Israeli officials said on Wednesday they had lowered the age limit for men wanting to visit al-Aqsa mosque in the old city to 40 from 50 and had also handed out seven times more permits to Palestinians between the ages of 35 and 40.
Religious authorities said up to half a million people visited the third holiest site in Islam on Tuesday night, many of them from the nearby West Bank, as visitors and pilgrims flowed through the checkpoints on Jerusalem's Eastern flanks.
"I'm rejoicing and so happy to be in Jerusalem after 10 years of not visiting," said 42-year-old Mohammed Rashid, from the West Bank town of Yatta, sipping a midnight draught of coffee in a brightly lit old city arcade.
The Israeli Coordinator for Government Activities in the Territories' said that whereas last Ramadan it had handed out just 16,700 entry permits, this year it had distributed 123,514, and had also slashed the age limit.
A COGAT spokesman said the change was "due to the security situation", adding that Israel wanted "to support and strengthen the economy and allow Palestinian's freedom of religious worship in the maximum".
However, the new rules only apply for the last few days of Ramadan, after which the old restrictions come back into force. "Why am I allowed in now, but next week I'm not?" Rashid asked.
The Old City's stone streets, normally echoing caverns hinting at isolation and hard economic times by night, were a thick flow of pilgrims on Tuesday night, coursing past stalls of traditional cross-stitched dresses, prayer beads, spices and sweets.
Israel captured east Jerusalem, including the main holy sites, in a 1967 war and annexed it, later proclaiming all the city as its "eternal and indivisible" capital.
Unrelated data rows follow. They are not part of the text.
Estimates, from a fitted model

Columns: ML-estimated dielectric constant; ML-estimated atomic volume [Å³]; ML-estimated band gap [eV]; ML-estimated dielectric constant ε_∞
zirconium(IV) bromide: 6.0 33.3 3.69 3.77
CrAs₃P: 21.9 17.85 0.12 19.3
Ca₂NdTaO₆: 26.8 13.58 4.50 4.11
LaCuSb₂OF₁₃: 5.5 14.70 3.90 2.08
AgV0.7Nb0.3O3: 18.1 13.13 2.18 5.1
SrSe₂S₅: 9.9 25.1 2.19 5.6
Ca₄PrSb₃O₁₀: 11.9 16.45 3.47 3.84
NiZrO₃: 16.2 10.94 3.57 4.53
# A fitted model's guesses for real and hypothetical materials

TlMgVBr6 (space group C2); ML-r2SCAN+U+rVV10 shifted to the HSE06 gap; predicted blueshift of the absorption onset from the bandgap: 0.114 eV
tetragonal calcium magnesium manganese fluoride CaMg2MnF8 (space group No. 82); ML-r2SCAN+U shifted to the HSE06 gap; predicted blueshift of the absorption onset from the bandgap: 1.198 eV
monoclinic AlNaO14S4 (space group No. 11); ML-r2SCAN shifted to the HSE06 gap; predicted blueshift of the absorption onset from the bandgap: 1.012 eV
Rb2HfCl4F2 (space group C2/m); ML-r2SCAN+rVV10 shifted to the HSE06 gap; predicted blueshift of the absorption onset from the bandgap: 0.282 eV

compound; symmetry; system; theory; work function [eV]
PdMoGa2AlMn2; #189; (10-10) surface plane; ML-r²SCAN; 4.50
strontium digermanide (SrGe2); #212; (210) surface plane; ML-r²SCAN; 3.55
cobalt monosilicide (CoSi); #62; (100) surface plane; ML-r²SCAN; 4.63
ScZrBr4; P4/mmm; (101) surface; ML-r²SCAN+rVV10; 3.83
Ga2InCo4Fe4Ta; #119; (116) surface plane; ML-r²SCAN; 4.53
Ta2Zr2C3N; #139; (101) surface plane; ML-r²SCAN; 3.10
Ir4HfCa2Ge3; #115; (001) surface plane; ML-GGA-PBEsol; 2.93
NbW4C4; #12; (11-2) surface plane; ML-r²SCAN; 4.09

# Approximate values from a learned model (not first-principles results)

When interstitial H in GaPO4 [P3121] is calculated with ML-HSE06 (remark: further charges may be stable), the charge-state transition level (+1/0) referenced to the VBM is 4.83 eV.
When S vacancy in BaSnS2 [R-3m] is calculated with ML-HSE06 (remark: further charges may be stable), the charge-state transition level (+1/0) referenced to the VBM is 1.35 eV.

# Machine-learning estimates

crystal; theory; remark; mean cationic coordination number ⟨CN⟩
amorphous Si55Al45 oxynitride with 67% N; ML-r2SCAN+rVV10; a learned potential made the glass; 4.11
amorphous Sc42Ba35Zr23 oxynitride with 50% N; ML-r2SCAN+rVV10; a learned potential made the glass; 5.46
Neural-network predictions for possibly hypothetical materials (not simulated directly):

ML-r2SCAN+rVV10 gives amorphous Si0.94H0.06 (density 2.196 g/cm³) (remark: a learned potential made the glass) a formation energy of 0.27 eV atom⁻¹.
ML-r2SCAN+rVV10 with HSE06 band edges gives Al(111) on LiGaO2(010) (β-NaFeO2 structure) an n-type Schottky barrier height of 0.85 eV.
ML-PBEsol predicts that the (100) AgAsS surface (Ccc2) has a γ_surf of 0.24 J m⁻².
ML-HSE06 gives SiGeCO2 (I41/amd) a clamped-ion dielectric permittivity ε(∞) of 3.66.
an ML model of a dielectric-dependent hybrid with spin–orbit coupling gives the junction between SrGeO3 and NaTaO3 (substrate: LaAl0.75Ga0.25O3(001)) (remark: this method failed a lab check) a VBO (SrGeO3 relative to NaTaO3) of 0.49 eV.
ML-r2SCAN+rVV10 predicts that amorphous Bi56Co32Ti12 oxide (remark: a learned potential made the glass) has an elastic modulus (E) of 57 GPa.
ML-r2SCAN+rVV10 predicts that Ni(110) [Fm-3m] grown on Os(0001) [P63/mmc] (remark: this method failed a lab check) has a work of separation W_sep of 4.97 J m⁻².
ML-r2SCAN predicts that ScReSi (Pnma) has a ΔE_f of -0.70 eV atom⁻¹.
ML-vdW-DF-cx predicts that Hf2Po2C (R-3m) has a ΔE_f of -0.64 eV atom⁻¹.
ML-r2SCAN gives Zr3Ru2Ga (P4/mmm) a B_0 of 157 GPa.
ML-r2SCAN gives the Y2C/BeTe(001) contact an interfacial energy σ of -0.86 J m⁻².
ML-r2SCAN gives HfZnZr (C2/m) a plasma energy ħω_p of 3.23 eV.
ML-r2SCAN gives a crystalline CrC/a-ZrO2 gate stack, interfacial oxygen 7 nm⁻² (remark: a learned potential made the glass; this method failed a lab check) a WF_eff of 4.47 eV.
ML-r2SCAN gives Al3Ir on amorphous Al2O3 (remark: a learned potential made the glass) a work per unit area to separate the interface without relaxation of 1.78 J m⁻².
ML-r2SCAN predicts that Sc2CuAs (P21/m) has a predicted band-gap energy of 0.00 eV.
ML-HSE06 gives the (100) rubidium pentafluoroaluminate surface (P4/mmm) (from the bulk band edges) an E_vac − E_VBM of 7.15 eV.
ML-r2SCAN predicts that SnIr2O6 (Pbcn) has a ΔE_f of -1.14 eV atom⁻¹.
ML-HSE06 predicts that substitutional F on the O site in alpha-zirconium tungstate (remark: further charges may be stable) has an acceptor ionization energy (-/0) of 4.77 eV.
ML-r2SCAN+rVV10 with HSE06 band edges predicts that CaS(100) [Fm-3m] on BaMg2P2(10-11) [P-3m1] has a VBO (CaS relative to BaMg2P2) of -1.28 eV.
ML-r2SCAN predicts that a neutral Pb vacancy in Ca7PbMo8O32 (I-4) (Pb-rich regime) has a formation energy E_f of 5.93 eV.
ML-r2SCAN gives LiAlGeO4 (P4122) a m_h* of 3.5 m0.
ML-r2SCAN on a learned potential's paths gives N vacancy hopping in Ti3GaCN (P-3m1) (path: the easiest) an E_m of 4.06 eV.
ML-r2SCAN gives the (102) Li4Tl3Pb surface (I4/mmm) a DFT-r2SCAN OOH adsorption energy of 2.17 eV.
ML-r2SCAN predicts that Pt5ZnGe (P4/mmm) has a B_0 of 218 GPa.
ML-r2SCAN on a learned potential's paths gives Ge vacancy hopping in MgAl2Ge2 (P-3m1) (path: the easiest) an E_m of 1.24 eV.
ML-HSE06 gives Gd11Y5S24 (C2) a clamped-ion dielectric permittivity ε(∞) of 5.95.
ML-r2SCAN gives Rh3TaC3O (R3m) a predicted band-gap energy of 0.00 eV.
ML-r2SCAN+rVV10 gives WC(10-10) [P-6m2] grown on FeS2(100) [Pa-3] (remark: this method failed a lab check) a work of separation W_sep of 1.92 J m⁻².
ML-r2SCAN+rVV10 with HSE06 band edges gives BaGeO3(001) [P212121] on TaBO4(110) [I41/amd] a VBO (BaGeO3 relative to TaBO4) of 0.39 eV.
ML-r2SCAN gives Ti2NiB2 (Cmmm) a plasma energy ħω_p of 4.15 eV.
ML-r2SCAN+rVV10 predicts that Ag(111) in contact with Mo2B(101) (remark: this method failed a lab check) has a work of separation W_sep of 2.74 J m⁻².
ML-r2SCAN gives the (221) surface of V4N (Cmce) a WF of 4.25 eV.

Estimates, from a fitted model

Yes — the room-temperature ML-estimated bulk modulus of LaZn₄Sb₁₂ (lanthanum zinc antimonide) is 49.8 GPa.
A: S₈SnTa₆ has an ML-estimated bulk modulus of 130 GPa.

ML-G0W0 with spin-orbit coupling gives C15H22O2 (space group C2) a predicted band gap Eg of 6.79 eV.
ML-r2SCAN gives ZrInAl2 (space group I-4m2) a formation enthalpy of -0.41 eV per atom.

Nb2SnP3 (#115) was studied in ML-r²SCAN, where its reflectance (dip in reflectance) equals 44.7 %.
Neural-network predictions for real and hypothetical materials:

compound & space group & system & theory & remark & result \\
\hline
gallium in copper at 650 K & - & - & ML-r²SCAN & - & free energy of grain boundary segregation -0.2 eV \\
3C-SiC(110)/InP3 interface & - & - & ML-r²SCAN & - & interfacial energy σ 2.0 J/m^2 \\
β-Ga2O3/β-Al1.5In0.5O3 on β-AlGaO3(−201) & - & - & an ML model of a dielectric-dependent hybrid + spin-orbit coupling & this method failed a lab check & VBM of β-Ga2O3 relative to β-Al1.5In0.5O3 0.0 eV \\
wolframite-structured MgWO4(−111) with a Pb(001) overlayer & - & - & ML-r²SCAN+rVV10 & this method failed a lab check & work of separation 0.3 J/m^2 \\
Ga5Lu3O12 garnet & - & N substitutional on O & ML-r²SCAN with HSE06 band edges & further charges may be stable & (0/+) defect level above the top of the valence band 1.8 eV \\
BiInSr2O6 & Fm-3m & - & ML-HSE & - & predicted electronic band gap 1.5 eV \\
germanium in copper at 800 K & - & - & ML-r²SCAN & - & free energy of grain boundary segregation -0.4 eV \\
ZnN2F2 & P-3m1 & native F interstitial, in the growth that favours it most & ML-r²SCAN with HSE06 band edges & further charges may be stable & defect formation energy E^f for a mid-gap Fermi level 1.0 eV \\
Formula; Space group; Case; Theory; Remark; Result
amorphous Si96Ni4 oxynitride with 72% N; -; -; ML-DFT-r2SCAN; a learned potential made the glass; zero-frequency dielectric constant 8
Al2TeSe2; I41md, tetragonal; neutral Al vacancy (VAl), Al-rich limit; ML-r²SCAN+rVV10; -; defect formation energy 3.8 eV
ZrOs on an AlGaN2 (0001) substrate; -; -; ML-DFT-r2SCAN; -; interfacial energy per unit area (γ_int) 1.6 J/m2
Mg3CaSrTe2S3; R3, rhombohedral; -; ML-r²SCAN+rVV10; -; conduction-band effective mass 0.4 m₀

# Approximate values from a learned model

ML-r2SCAN+rVV10 run on GaAs(110) (F-43m) covered by ZrSi2(010) (Cmcm) (remark: this method failed a lab check) finished: W_sep = 1.93 J/m^2
ML-PBEsol + spin-orbit coupling run on YAuSi3 [P1] finished: bulk resistivity at room temperature = 37.2 μΩ·cm
ML-r2SCAN+U run on KYCu2O4(103) [P4/mmm], from the bulk band edges finished: ionization potential = 4.59 eV
ML-HSE06 run on Sn3O2F2 [C2/c], (11-1) surface, from the bulk band edges finished: ionization potential = 5.30 eV
ML-r2SCAN run on Zr2Zn2Pd3Rh [P21/m] finished: shear modulus G = 45.8 GPa
ML-r2SCAN run on Li5Mg2BP4 [P-3] finished: optical dielectric constant calculated with r2SCAN = 6.65
ML-r2SCAN run on Sr6Al4NiPt2Au3 [Pmn21] finished: formation energy per atom = -0.71 eV per atom
ML-r2SCAN run on W3La on amorphous Al2O3 (remark: a learned potential made the glass; this method failed a lab check) finished: EWF = 3.43 eV
ML-r2SCAN+rVV10 with HSE06 band edges run on PrBr3(10-11) (P63/m)/ScPdSb(100) (F-43m) heterointerface (remark: 4f levels left out) finished: VBM of PrBr3 relative to ScPdSb = -3.63 eV
ML-r2SCAN run on a-Y0.67Si0.33O0.903N0.508 (remark: a learned potential made the glass) finished: formation energy per atom (ΔEf) = -2.76 eV per atom
ML-r2SCAN run on Zr3N2(011) [Immm] finished: surface formation energy = 2.12 J/m^2
ML-r2SCAN run on Mg3Sn2BiSeS2(210) [I4/m] finished: surface formation energy = 0.34 J/m^2
ML-r2SCAN run on a-(HfO2)0.86(ZrO2)0.104(Ta2O5)0.036 (remark: a learned potential made the glass) finished: static dielectric constant = 19.9
ML-r2SCAN with HSE06 band edges run on Ba2SrO3 [Immm], point defect N_O, in the growth that favours it most (remark: further charges may be stable) finished: energy of defect formation with the Fermi level at the gap centre = 1.17 eV
ML-r2SCAN run on Nd2Cd6S9 [P31m] finished: lattice contribution to the thermal conductivity at room temperature (directional average, single isotope per element, r2SCAN + BTE) = 2.61 W/m·K
ML-r2SCAN run on a-(BaO)0.422(La2O3)0.205(CaO)0.373 (remark: a learned potential made the glass) finished: static dielectric constant = 18.7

The move has not been recognized internationally, and Palestinians want the eastern part as the capital of their own, future state.
"It's not a question of the number of permits, but why permits are needed at all," said Hanan Ashrawi, a member of the Palestine Liberation Organization's executive committee.
"To cut Palestinians off from their cultural, religious, and political institutions in Jerusalem is unjust and unfair."
Israel imposed a network of checkpoints and built a broad separation barrier across the West Bank after the eruption of Palestinian uprising beginning in 2000, preventing most West Bankers from entering the country.
Over 1,000 Israelis and several thousand Palestinians died in the violence which petered out mid way through the decade.